* [Task]: Nothing but the lines below between the line holding "Within r2SCAN meta-GGA, CePd6Bi" and the line holding "Within r2SCAN meta-GGA, Pr2Pt3Si5", inclusive, should appear in the answer, each set down exactly.

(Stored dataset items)
First-principles data

## Bi₂TbO₄I in P4/mmm, at 600 kelvin
DFT (r2SCAN) results
3rd-order/2nd-order force ratio in percent for thermal displacements with classical statistics: 22
percentage contribution of four-phonon processes to the scattering of heat-carrying phonons: 19
coherence contribution to lattice thermal conductivity in percent: 11

## BeZnSe₂ in P-4m2
DFT (r2SCAN) results
remark: signs depend on the cell's orientation
Pockels tensor component r51 (electronic part): 1.06 pm/V
Pockels tensor component r13 (electronic part): 1.07 pm/V

## Sc2CrTeO8 in Cmmm
DFT (r2SCAN) results
volume: 11.3 Å³/atom

## WLaBO₆ in P2₁
DFT (r2SCAN) results
remark: signs depend on the cell's orientation
piezoelectric strain coefficient d14: -4.5 pC/N
piezoelectric strain coefficient d16: -4.0 pC/N
piezoelectric strain coefficient d21: 3.7 pC/N
piezoelectric strain coefficient d22: -15.3 pC/N
piezoelectric strain coefficient d23: 6.5 pC/N
piezoelectric strain coefficient d25: -5.4 pC/N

Calculated properties

Sc2VGaN in P4/mmm, #123 was studied in r2SCAN meta-GGA, where its mean interband ε″ (800–2500 nm) equals 20.

Within r2SCAN meta-GGA, TiNiP in P-62m, #189 is found to have a mean interband ε″ (800–2500 nm) of 27.

Within r2SCAN meta-GGA, TaSi2 in I4/mmm, #139 is found to have a mean interband ε″ (800–2500 nm) of 14.

LuTc4Ge2 in Cmmm, #65 was studied in r2SCAN meta-GGA, where its mean interband ε″ (800–2500 nm) equals 26.

Ba5Al5Pb in P-6m2, #187 was studied in r2SCAN meta-GGA, where its mean interband ε″ (800–2500 nm) equals 22.

Within r2SCAN meta-GGA, Sc5Ir2Ga5 in Immm, #71 is found to have a mean interband ε″ (800–2500 nm) of 29.

Within r2SCAN meta-GGA, Rh3Zn2Ga in P4/mmm, #123 is found to have a mean interband ε″ (800–2500 nm) of 15.

Within r2SCAN meta-GGA, Hf in Cmcm, #63 is found to have a mean interband ε″ (800–2500 nm) of 33.

Li8Pr7Ge10 in Cmmm, #65 was studied in r2SCAN meta-GGA, where its mean interband ε″ (800–2500 nm) equals 20.

PdGaAl4 in I4_1/amd, #141 was studied in r2SCAN meta-GGA, where its mean interband ε″ (800–2500 nm) equals 19.

Hf2RhAu6 in C2/m was studied in r2SCAN meta-GGA, where its mean interband ε″ (800–2500 nm) equals 28.

Ca2YGa6 in P6/mmm, #191 was studied in r2SCAN meta-GGA, where its mean interband ε″ (800–2500 nm) equals 19.

Within r2SCAN meta-GGA, BaPdSn2Si in I4mm, #107 is found to have a mean interband ε″ (800–2500 nm) of 30.

Sn3IrS8 in R-3m, #166 was studied in r2SCAN+rVV10, where its mean interband ε″ (800–2500 nm) equals 2.9.

Y3NiRh2In3 in P-62m, #189 was studied in r2SCAN meta-GGA, where its mean interband ε″ (800–2500 nm) equals 39.

Y4AuPSe2 in P2/m, #10 was studied in r2SCAN meta-GGA, where its mean interband ε″ (800–2500 nm) equals 22.

Zr6ZnAs2 in P-62m, #189 was studied in r2SCAN meta-GGA, where its mean interband ε″ (800–2500 nm) equals 27.

Ba3Au4Sb4 in Immm, #71 was studied in r2SCAN+rVV10, where its mean interband ε″ (800–2500 nm) equals 19.

V2AuN in R-3m, #166 was studied in r2SCAN meta-GGA, where its mean interband ε″ (800–2500 nm) equals 42.

Within r2SCAN meta-GGA, AuP2 in C2/c, #15 is found to have a mean interband ε″ (800–2500 nm) of 16.

Within r2SCAN meta-GGA, CaMg2Ga2 in C2/m, #12 is found to have a mean interband ε″ (800–2500 nm) of 21.

VNi6Al in P4/mmm, #123 was studied in r2SCAN meta-GGA, where its mean interband ε″ (800–2500 nm) equals 60.

Within r2SCAN meta-GGA, Ta2V2C3 in C2/m, #12 is found to have a mean interband ε″ (800–2500 nm) of 30.

Within r2SCAN meta-GGA, CePd6Bi in P4/mmm, #123 is found to have a mean interband ε″ (800–2500 nm) of 40.

Within r2SCAN meta-GGA, Pr2Pt3Si5 in Ibam is found to have a mean interband ε″ (800–2500 nm) of 32.

Within r2SCAN meta-GGA, ZrZn2 in P6_3/mmc, #194 is found to have a mean interband ε″ (800–2500 nm) of 37.

TiPd15Sn4 in P4/mmm, #123 was studied in r2SCAN meta-GGA, where its mean interband ε″ (800–2500 nm) equals 49.

LaW4O12 in Im-3m was studied in r2SCAN+U, where its mean interband ε″ (800–2500 nm) equals 2.8.

Within r2SCAN meta-GGA, FePd4Cu4 in I4/mmm, #139 is found to have a mean interband ε″ (800–2500 nm) of 35.

V3C2 in P21/m was studied in r2SCAN meta-GGA, where its mean interband ε″ (800–2500 nm) equals 39.

ScNiGe3 in Cmmm was studied in r2SCAN meta-GGA, where its mean interband ε″ (800–2500 nm) equals 27.

YIrB4 in Pbam, #55 was studied in r2SCAN meta-GGA, where its mean interband ε″ (800–2500 nm) equals 19.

Formula	Space group	Case	Method	Remark	Result
PdAu14In	Amm2	neutral Au vacancy (site 1 of 7), 32-atom cell, from the pure elements	LDA	doubtful: it includes the strain energy of another functional's geometry	E_form 1.44 eV
Ti₂In₂N	R-3m, #166	neutral N self-interstitial, 35-atom simulation cell, with respect to the elemental phases	LDA	doubtful: it includes the strain energy of another functional's geometry	E_form -0.49 eV
TcF2Cl2	Cmmm	neutral Cl-on-Tc antisite, 30-atom cell, from the pure elements	r2SCAN+rVV10	-	E_form 5.73 eV
Ti2Pd9Ge	P4/mmm	Au substituting for Pd (site 3 of 4), 1 in 36	r2SCAN+SOC	doubtful: it includes the strain energy of another functional's geometry	substitution energy 0.31 eV
Ca₄Nb₄Sn₃Ge	Amm2, #38	-	PET-MAD-S 1.6 (machine-learned potential)	-	atomic volume 24.3 Å³ per atom
CrCo7	Fm-3m	neutral Co-on-Cr antisite, 32-atom cell	PBEsol	doubtful	average outward movement of the atoms coordinating the defect site -0.001 angstrom; displacement d_max of the most displaced host atom 0.003 angstrom
(110) Pb₃SSeTe surface	C2/m, #12	film thickness 12.4 Å	PBEsol	-	surface energy σ 0.30 J/m2
VPtSSe₃	Cm, #8	two-dimensional structure, 1-layer	r2SCAN+D3(BJ)	-	cleavage energy 0.45 J/m2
Calculated properties

compound  space group  case  theory  result  observed
W2GeSi3  Amm2  (001)-plane biaxial strain: -0.8%  PET-OMat-S (machine-learned potential)  E_strained − E_unstrained 2.510 meV atom⁻¹; ⟨σ_∥⟩ (tension positive) -3.669 GPa  -
ZnMgO2  R3m  (0001)-plane biaxial strain: +1.6%  DFT-PBE  computed lowest direct bandgap 1.476 eV  ZnMgO2 (alloy, P63mc): band gap 4.5 eV (film)
In3GaTe4  -  sheet, +1.5% biaxial strain in its plane  DFT-HSE06  ionization potential 5.72 eV  -
TaAgS3  R3c  -  PET-OMAD-S+D3(BJ) (machine-learned potential)  cell volume per atom 18.9 Å³/atom  TaAgS3 (Cmc21): volume 18.39 Å³/atom (diffraction)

First-principles data

When SnCdNa2S4 [No. 82] is calculated with r²SCAN+rVV10, the formation enthalpy is -0.94 eV/atom.

We ran r2SCAN on HfCu2Ba2S5 [No. 12] and found that its Ba root mean square displacement (1D RMSD) at 298 K is 0.107 Å, its Cu root mean square displacement (1D RMSD) at 298 K is 0.116 Å, its Hf root mean square displacement (1D RMSD) at 298 K is 0.093 Å and its S root mean square displacement (1D RMSD) at 298 K is 0.092 Å.

We ran r²SCAN+SOC on electrons in C2H10Li2N2O8S2 [C2/c] and found that its Seebeck coefficient α for a doping density of 1e+18/cm³ at 900 K is -643 μV K⁻¹, its Seebeck coefficient α for a doping density of 1e+19/cm³ at 900 K is -445 μV K⁻¹, its Seebeck coefficient α for a doping density of 1e+20/cm³ at 900 K is -250 μV K⁻¹ and its Seebeck coefficient α for a doping density of 1e+21/cm³ at 900 K is -81 μV K⁻¹.

When CrCu6O8 [No. 200] is calculated with r²SCAN+U (remark: without LO-TO splitting), the highest Γ-point phonon frequency is 625 cm^-1.

We ran r2SCAN on AlOsNbMg [No. 216] (at 600 kelvin) and found that its median phonon MFP for thermal transport is 21 nm, its median speed of heat-carrying phonons is 2.8 km/s and its median phonon scattering time for heat-carrying modes is 6.6 ps.

We ran r²SCAN+SOC on holes in Ba5Sb4 [Cmce] (remark: The undoped crystal's own electrons and holes change the coefficient by 10 μV/K or more up to 10¹⁹ per cm³ at 600 K and up to 10²⁰ at 900 K, and the second set's often at heavier doping and lower temperature too. Those values hang on the gap, and on giving electrons and holes the same relaxation time. r2SCAN usually makes a gap too narrow. HSE06 gives these bands a gap of 0.69 eV) and found that its Seebeck coefficient α for a doping density of 1e+18/cm³ at room temperature is 476 μV K⁻¹, its Seebeck coefficient α for a doping density of 1e+19/cm³ at room temperature is 282 μV K⁻¹, its Seebeck coefficient α for a doping density of 1e+20/cm³ at room temperature is 117 μV K⁻¹ and its Seebeck coefficient α for a doping density of 1e+21/cm³ at room temperature is 1 μV K⁻¹.

We ran r2SCAN on Zr2N2Se [No. 194] and found that its highest polar LO phonon frequency is 658 cm^-1.

We ran r2SCAN on LiVO5Te [No. 19] and found that its C44 is 31.5 GPa, its C55 is 41.4 GPa and its C66 is 30.1 GPa.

| formula | space group | case | method | remark | electron effective mass [m_e] |
|---|---|---|---|---|---|
| In3Ga5Se6S2 | P3m1 | biaxially strained by +2% in the (0001) plane | rev-vdW-DF2 | doubtful: the gap is so narrow that the bands may be inverted | 0.07 |
| AlH3 | R-3c | - | DFT-r2SCAN | - | 0.33 |
| TiSi3O8 | P3m1 | biaxially strained by +3% in the (10-10) plane | GLLB-SC | doubtful | 7.13 |
| Y2GeSiO7 | Cm | biaxially strained by +2% in the (001) plane | WC | - | 0.47 |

* [The completed task]:
Within r2SCAN meta-GGA, CePd6Bi in P4/mmm, #123 is found to have a mean interband ε″ (800–2500 nm) of 40.

Within r2SCAN meta-GGA, Pr2Pt3Si5 in Ibam is found to have a mean interband ε″ (800–2500 nm) of 32.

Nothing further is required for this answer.